A Deep Learning algorithm for music genre classification. The network was trained on the GTZAN dataset. The dataset consists of 1000 audio tracks each 30 seconds long. It contains 10 genres, each represented by 100 tracks. The tracks are all 22050Hz Mono 16-bit audio files in .wav format.
Link to the dataset: https://www.kaggle.com/andradaolteanu/gtzan-dataset-music-genre-classification
The GTZAN dataset is used to extract features for each of the song in it. The script iterates through the folders of the songs and extracts 13 Mel Frequency Cepstral Coefficients (MFCCs) for each one. MFCCs was chosen as the prefered extracted features as it immitates the way the human ear works and is one of the most commonly used features in audio signal processing. The features, as well as the labels of the song and their mapping to genre is temporarily stored into a dictionary and afterwards they are saved into a json file for ease in processing and training later on.

========================================

ASSIGNED TASK: According to the text on music genre classification, how many Mel Frequency Cepstral Coefficients does the script extract for each song?

========================================

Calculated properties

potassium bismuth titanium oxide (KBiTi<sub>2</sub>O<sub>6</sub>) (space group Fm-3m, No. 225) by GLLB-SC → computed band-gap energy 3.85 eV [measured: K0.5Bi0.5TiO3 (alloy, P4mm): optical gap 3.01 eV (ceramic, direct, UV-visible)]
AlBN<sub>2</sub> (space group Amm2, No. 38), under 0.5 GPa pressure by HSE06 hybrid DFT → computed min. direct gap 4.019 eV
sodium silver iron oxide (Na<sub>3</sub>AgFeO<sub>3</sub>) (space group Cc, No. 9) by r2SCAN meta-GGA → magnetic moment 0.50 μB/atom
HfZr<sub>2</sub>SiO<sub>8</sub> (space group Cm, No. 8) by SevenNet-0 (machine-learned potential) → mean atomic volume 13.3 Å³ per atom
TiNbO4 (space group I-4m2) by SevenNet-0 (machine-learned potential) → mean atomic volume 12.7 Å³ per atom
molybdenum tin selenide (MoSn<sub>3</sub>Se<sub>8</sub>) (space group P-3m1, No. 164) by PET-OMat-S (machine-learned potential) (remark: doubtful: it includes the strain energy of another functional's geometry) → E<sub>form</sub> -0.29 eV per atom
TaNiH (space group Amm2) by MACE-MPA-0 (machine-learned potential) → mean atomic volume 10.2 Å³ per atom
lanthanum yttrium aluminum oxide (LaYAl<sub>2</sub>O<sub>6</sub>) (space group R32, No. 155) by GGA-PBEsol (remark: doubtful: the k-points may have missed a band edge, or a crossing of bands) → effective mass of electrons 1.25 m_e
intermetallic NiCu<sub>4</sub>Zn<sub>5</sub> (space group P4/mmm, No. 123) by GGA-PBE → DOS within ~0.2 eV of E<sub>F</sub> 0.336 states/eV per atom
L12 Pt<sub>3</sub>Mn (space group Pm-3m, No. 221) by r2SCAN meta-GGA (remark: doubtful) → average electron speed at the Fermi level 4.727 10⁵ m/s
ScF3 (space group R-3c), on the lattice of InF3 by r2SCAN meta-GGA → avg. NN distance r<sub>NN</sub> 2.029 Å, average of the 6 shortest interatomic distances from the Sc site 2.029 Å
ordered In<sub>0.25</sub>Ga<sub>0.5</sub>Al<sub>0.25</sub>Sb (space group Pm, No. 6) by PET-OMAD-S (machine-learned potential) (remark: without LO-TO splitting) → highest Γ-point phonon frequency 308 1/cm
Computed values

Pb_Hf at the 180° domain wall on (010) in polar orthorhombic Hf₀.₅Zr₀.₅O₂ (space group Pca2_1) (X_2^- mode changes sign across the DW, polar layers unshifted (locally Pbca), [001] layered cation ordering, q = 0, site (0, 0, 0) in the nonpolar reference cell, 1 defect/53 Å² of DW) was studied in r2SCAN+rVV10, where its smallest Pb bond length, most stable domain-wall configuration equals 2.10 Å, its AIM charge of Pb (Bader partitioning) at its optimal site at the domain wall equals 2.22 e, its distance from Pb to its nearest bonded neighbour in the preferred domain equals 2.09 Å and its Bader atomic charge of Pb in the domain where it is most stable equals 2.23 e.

========================================

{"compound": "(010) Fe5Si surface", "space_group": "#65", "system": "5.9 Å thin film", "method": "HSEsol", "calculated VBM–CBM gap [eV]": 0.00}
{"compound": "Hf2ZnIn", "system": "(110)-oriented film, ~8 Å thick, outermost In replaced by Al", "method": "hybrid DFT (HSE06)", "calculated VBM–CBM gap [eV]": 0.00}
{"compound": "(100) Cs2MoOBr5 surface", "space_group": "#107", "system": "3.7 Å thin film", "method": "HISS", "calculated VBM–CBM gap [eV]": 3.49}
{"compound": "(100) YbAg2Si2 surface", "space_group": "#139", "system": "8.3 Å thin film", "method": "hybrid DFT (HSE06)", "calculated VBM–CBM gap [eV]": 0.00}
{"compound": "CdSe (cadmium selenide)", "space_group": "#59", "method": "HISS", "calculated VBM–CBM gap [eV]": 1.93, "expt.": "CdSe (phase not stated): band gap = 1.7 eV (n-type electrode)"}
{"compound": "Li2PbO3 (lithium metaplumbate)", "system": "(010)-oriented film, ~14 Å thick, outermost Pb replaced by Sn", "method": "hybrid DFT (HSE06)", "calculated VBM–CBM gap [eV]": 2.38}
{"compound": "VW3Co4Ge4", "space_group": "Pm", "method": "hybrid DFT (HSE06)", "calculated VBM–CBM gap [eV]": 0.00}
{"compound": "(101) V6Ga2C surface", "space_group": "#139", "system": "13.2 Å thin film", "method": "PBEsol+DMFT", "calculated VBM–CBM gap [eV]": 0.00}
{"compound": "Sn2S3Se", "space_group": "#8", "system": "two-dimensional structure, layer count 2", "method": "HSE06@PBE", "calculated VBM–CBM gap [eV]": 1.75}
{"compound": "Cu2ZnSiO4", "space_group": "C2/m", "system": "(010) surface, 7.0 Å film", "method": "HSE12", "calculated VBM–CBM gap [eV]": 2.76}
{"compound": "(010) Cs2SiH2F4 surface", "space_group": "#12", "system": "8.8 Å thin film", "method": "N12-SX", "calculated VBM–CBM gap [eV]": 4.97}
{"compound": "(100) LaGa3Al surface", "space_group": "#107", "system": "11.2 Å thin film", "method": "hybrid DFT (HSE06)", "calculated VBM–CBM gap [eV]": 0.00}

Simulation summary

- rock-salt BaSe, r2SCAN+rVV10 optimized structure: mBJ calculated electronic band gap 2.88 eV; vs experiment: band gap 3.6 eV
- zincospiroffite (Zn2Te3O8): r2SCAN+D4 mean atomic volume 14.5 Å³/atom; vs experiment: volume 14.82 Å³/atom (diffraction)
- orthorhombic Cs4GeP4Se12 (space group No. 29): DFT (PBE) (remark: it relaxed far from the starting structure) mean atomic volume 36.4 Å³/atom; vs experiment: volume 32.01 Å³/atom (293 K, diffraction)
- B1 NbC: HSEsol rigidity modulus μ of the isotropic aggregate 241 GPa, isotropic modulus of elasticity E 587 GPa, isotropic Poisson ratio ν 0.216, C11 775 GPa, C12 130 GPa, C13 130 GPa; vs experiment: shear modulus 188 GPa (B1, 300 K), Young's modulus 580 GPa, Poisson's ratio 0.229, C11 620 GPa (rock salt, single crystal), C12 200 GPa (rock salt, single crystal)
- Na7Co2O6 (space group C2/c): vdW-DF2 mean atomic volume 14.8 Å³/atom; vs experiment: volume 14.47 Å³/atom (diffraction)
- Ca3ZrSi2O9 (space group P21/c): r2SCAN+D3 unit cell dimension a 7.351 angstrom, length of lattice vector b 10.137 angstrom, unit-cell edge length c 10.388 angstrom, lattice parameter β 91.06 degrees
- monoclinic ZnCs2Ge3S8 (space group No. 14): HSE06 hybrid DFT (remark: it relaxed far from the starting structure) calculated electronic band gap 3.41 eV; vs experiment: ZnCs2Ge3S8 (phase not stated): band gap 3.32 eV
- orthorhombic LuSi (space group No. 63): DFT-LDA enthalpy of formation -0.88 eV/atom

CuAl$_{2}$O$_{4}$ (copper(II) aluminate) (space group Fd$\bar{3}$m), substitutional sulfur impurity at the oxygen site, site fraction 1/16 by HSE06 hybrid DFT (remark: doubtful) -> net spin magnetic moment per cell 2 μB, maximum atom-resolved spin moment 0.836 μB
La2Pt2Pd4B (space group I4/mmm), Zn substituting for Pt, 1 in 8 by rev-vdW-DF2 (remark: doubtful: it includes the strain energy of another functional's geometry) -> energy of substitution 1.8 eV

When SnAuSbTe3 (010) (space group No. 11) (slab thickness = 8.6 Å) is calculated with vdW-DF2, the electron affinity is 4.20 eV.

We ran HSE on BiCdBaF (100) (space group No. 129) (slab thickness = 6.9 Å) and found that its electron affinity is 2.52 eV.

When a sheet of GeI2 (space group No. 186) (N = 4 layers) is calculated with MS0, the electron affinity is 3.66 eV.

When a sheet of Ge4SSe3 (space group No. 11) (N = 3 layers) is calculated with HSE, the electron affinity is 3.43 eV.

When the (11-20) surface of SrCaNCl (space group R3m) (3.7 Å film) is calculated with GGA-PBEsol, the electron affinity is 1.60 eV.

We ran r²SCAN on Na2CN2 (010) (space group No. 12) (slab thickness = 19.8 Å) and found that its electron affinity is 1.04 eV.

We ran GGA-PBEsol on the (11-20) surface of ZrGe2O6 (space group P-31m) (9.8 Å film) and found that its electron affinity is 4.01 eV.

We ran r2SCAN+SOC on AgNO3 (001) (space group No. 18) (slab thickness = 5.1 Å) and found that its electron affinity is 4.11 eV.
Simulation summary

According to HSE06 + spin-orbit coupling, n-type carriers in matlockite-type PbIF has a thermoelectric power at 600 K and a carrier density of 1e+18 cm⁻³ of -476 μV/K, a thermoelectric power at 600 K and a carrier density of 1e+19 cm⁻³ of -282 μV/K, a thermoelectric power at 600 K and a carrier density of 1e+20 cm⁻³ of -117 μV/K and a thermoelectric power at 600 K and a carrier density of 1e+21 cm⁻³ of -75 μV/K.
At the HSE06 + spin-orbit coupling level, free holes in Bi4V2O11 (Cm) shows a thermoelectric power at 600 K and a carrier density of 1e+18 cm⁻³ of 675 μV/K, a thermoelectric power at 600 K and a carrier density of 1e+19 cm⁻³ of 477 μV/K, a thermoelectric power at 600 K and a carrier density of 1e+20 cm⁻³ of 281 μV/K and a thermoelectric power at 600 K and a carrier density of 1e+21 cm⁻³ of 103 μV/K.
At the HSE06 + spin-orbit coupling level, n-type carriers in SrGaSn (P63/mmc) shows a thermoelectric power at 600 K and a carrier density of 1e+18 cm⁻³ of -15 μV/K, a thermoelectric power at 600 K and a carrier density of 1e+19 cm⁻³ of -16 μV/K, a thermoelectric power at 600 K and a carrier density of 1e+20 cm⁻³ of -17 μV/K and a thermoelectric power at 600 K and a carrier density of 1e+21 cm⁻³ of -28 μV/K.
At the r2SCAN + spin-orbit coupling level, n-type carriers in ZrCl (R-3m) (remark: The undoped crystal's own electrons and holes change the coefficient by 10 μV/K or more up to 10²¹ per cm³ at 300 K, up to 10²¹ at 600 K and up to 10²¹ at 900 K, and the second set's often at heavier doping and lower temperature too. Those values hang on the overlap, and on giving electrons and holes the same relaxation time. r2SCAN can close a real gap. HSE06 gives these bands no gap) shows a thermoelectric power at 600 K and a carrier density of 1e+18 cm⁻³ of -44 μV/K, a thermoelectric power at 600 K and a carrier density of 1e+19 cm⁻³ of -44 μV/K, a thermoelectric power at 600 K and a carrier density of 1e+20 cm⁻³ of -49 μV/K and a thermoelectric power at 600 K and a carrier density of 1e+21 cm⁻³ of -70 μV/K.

========================================

TASK RESPONSE: 13